The salaried people working in private and government sector may soon see major changes in their job hours, gratuity, PF and salary etc. There may be an increase in the gratuity and PF of the employees. At the same time, the salary coming home may be less. The balance sheets of companies will also be affected by the new rules of the government’s labor code. This is because of the rules of three Wage Code Bills passed in Parliament last year. The government wanted to implement the rules in the new labor code from April 1 this year, but they were postponed for the time being due to the unpreparedness of the states and to give more time to the companies to change the HR policy. However, it is expected to be implemented soon.
12 hour job
In the new draft law, a proposal has been proposed to increase the maximum working hours to 12. In the draft rules, there is a provision to include extra work between 15 and 30 minutes in overtime by counting 30 minutes. Under the current rule, less than 30 minutes is not considered overtime. The draft rules forbid any employee to work continuously for more than 5 hours. Instructions have also been given in the rules to give half an hour’s rest to the employees after every five hours.
Salary will decrease and PF will increase
According to the new draft rule, the basic salary should be 50% or more of the total salary. This will change the salary structure of most of the employees, due to increase in basic salary, PF and gratuity money will be deducted more than before. PF is based on basic salary. With the increase in PF, the take-home or salary in hand will decrease.
Money received on retirement will increase
With the increase in gratuity and PF contribution, the money received after retirement will increase. The amount will increase. This will make it easier for the employees to lead a better life after retirement.
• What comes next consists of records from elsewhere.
Approximate values from a learned model for real and hypothetical materials

## trigonal BaMg₂P₂(0001)/cubic BAs(111)B
ML-r2SCAN+rVV10 results
remark: this method failed a lab check
interface separation energy: 1.42 J/m2

## tetragonal Mo₅Si₃(110)/matlockite-type PbBrF(001)
ML-r2SCAN+rVV10 results
remark: this method failed a lab check
interface separation energy: 0.75 J/m2

## I4/mmm NbPd3(112) on Fm-3m Li2S(110)
ML-r2SCAN+rVV10 results
remark: this method failed a lab check
interface separation energy: 1.34 J/m2

## orthorhombic AlGaN₂(100) [wurtzite (11-20)]/B2 YAg(110)
ML-r2SCAN+rVV10 results
remark: this method failed a lab check
interface separation energy: 2.44 J/m2

## orthorhombic Pb₂OClF(010)/tetragonal BaO₂(001)
ML-r2SCAN+rVV10 results
remark: this method failed a lab check
interface separation energy: 0.31 J/m2

## trigonal BeF₂(101̄1)/tetragonal CuGaS₂(110)
ML-r2SCAN+rVV10 results
remark: this method failed a lab check
interface separation energy: 0.53 J/m2

## cubic LaH₂(110)/cubic Si(100), coincidence cell 2
ML-r2SCAN+rVV10 results
remark: this method failed a lab check
interface separation energy: 2.01 J/m2

## rhombohedral Sr₂NI(0001)/monoclinic Bi₂O₃(101̄)
ML-r2SCAN+rVV10 results
remark: this method failed a lab check
interface separation energy: 0.18 J/m2

## cubic YSb(100)/rhombohedral BaTiO₃(112̄0)
ML-r2SCAN+rVV10 results
remark: this method failed a lab check
interface separation energy: 1.02 J/m2

## P-43n Ag3PO4(110) on F-43m SiC(110)
ML-r2SCAN+rVV10 results
remark: this method failed a lab check
interface separation energy: 2.40 J/m2

## γ′-Cu₃Al(001)/rhombohedral Ti₂O₃(0001)
ML-r2SCAN+rVV10 results
remark: this method failed a lab check
interface separation energy: 1.99 J/m2

## SiC(100) (F4̄3m)/wurtz-stannite Cu₂CdSiSe₄(010)
ML-r2SCAN+rVV10 results
remark: this method failed a lab check
interface separation energy: 2.00 J/m2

With the increase in PF and gratuity, the cost of companies will also increase as they will also have to contribute more to the PF for the employees. This will have a direct impact on their balance sheet.
New rules will be implemented soon
Under the new definition of wages, allowances will be maximum 50 percent of the total salary. Significantly, for the first time in the country’s 73-year history, such changes are being made in the labor law. The government claims that it will prove beneficial for both the employer and the worker.